How to Blindly Invest in Uber

February 5, 2016, 2:03 PM UTC
Taxi Drivers Protest Possible Uber Expansion In NYC
NEW YORK, NY - JULY 20: An Uber vehicle is viewed in Manhattan on July 20, 2015 in New York City. New York's City Council has proposed two bills last month to limit the number of new for-hire vehicles, as well as to study the rapidly rising industry's impact on traffic. Uber has responded in an open letter arguing that its 6,000 Uber cars out during an average hour are a small part of the city's overall traffic. In cities across the globe Uber has upended the traditional taxi concept with many drivers and governments taking action against the California based company. (Photo by Spencer Platt/Getty Images)
Photograph by Spencer Platt — Getty Images

For some investors, just being invited to the party is good enough. They don’t need to meet the host.

That’s how it seems at Morgan Stanley, at least. A special fund at Morgan Stanley is offering wealthy clients the chance to invest in the hottest thing ever (a.k.a.
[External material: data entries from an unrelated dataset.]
Estimates, from a fitted model

For each compound: ML-estimated hardness [GPa]; ML-estimated atomic volume [Å³]
LaAl6 = 3.87 20.4
Nb3Sb2 = 4.67 20.1
BaFe2As2O7 = 3.91 13.94
EuLuFeAgS4 = 2.04 21.7
Ba2Tb5BrO9 = 6.4 16.84
Mg2B = 4.27 15.77
Sr3MoO6 = 5.8 14.56
Ru3B = 10.4 11.75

Uber), but with one catch: The fund doesn’t provide investors with any details about Uber’s finances, according to the New York Times.

Big institutional investors in Uber receive revenue and expense numbers and projections, but not those in the Morgan Stanley fund, called New Riders L.P. That may in part be because investors in the fund will not directly own Uber equity.

According to the Times, the 290-page Morgan Stanley offering document for the fund warn that the bank “has conducted limited due diligence with respect to the company” and that it has not “independently verified the accuracy or completeness of such information.”

While many so-called Unicorns (private companies valued at more than $1 billion) have begun to crash to earth, and a number of Internet firms that went public are now trading below their IPO price, a select few—i.e. Uber—continue to demand (and get) blind faith from their investors. According to those interviewed by the Times, Uber’s last fundraising round valued it at $62.5 billion.

Or 62½ unicorns.

“Only Uber can do this,” Joshua M. Brown, a financial adviser at Ritholtz Wealth Management, told the Times. “They are the last of the gigantic unicorns that people are clamoring to get into.”

 

Of course, if Uber goes public at a huge valuation and saves the planet in the process, the New Riders investors with be laughing all the way to the bank. If not, however, we’ll quote a line from a recent Fortune piece about “Silicon Valley’s $585 Billion Problem”: Good luck getting out.

Morgan Stanley declined to comment for this story.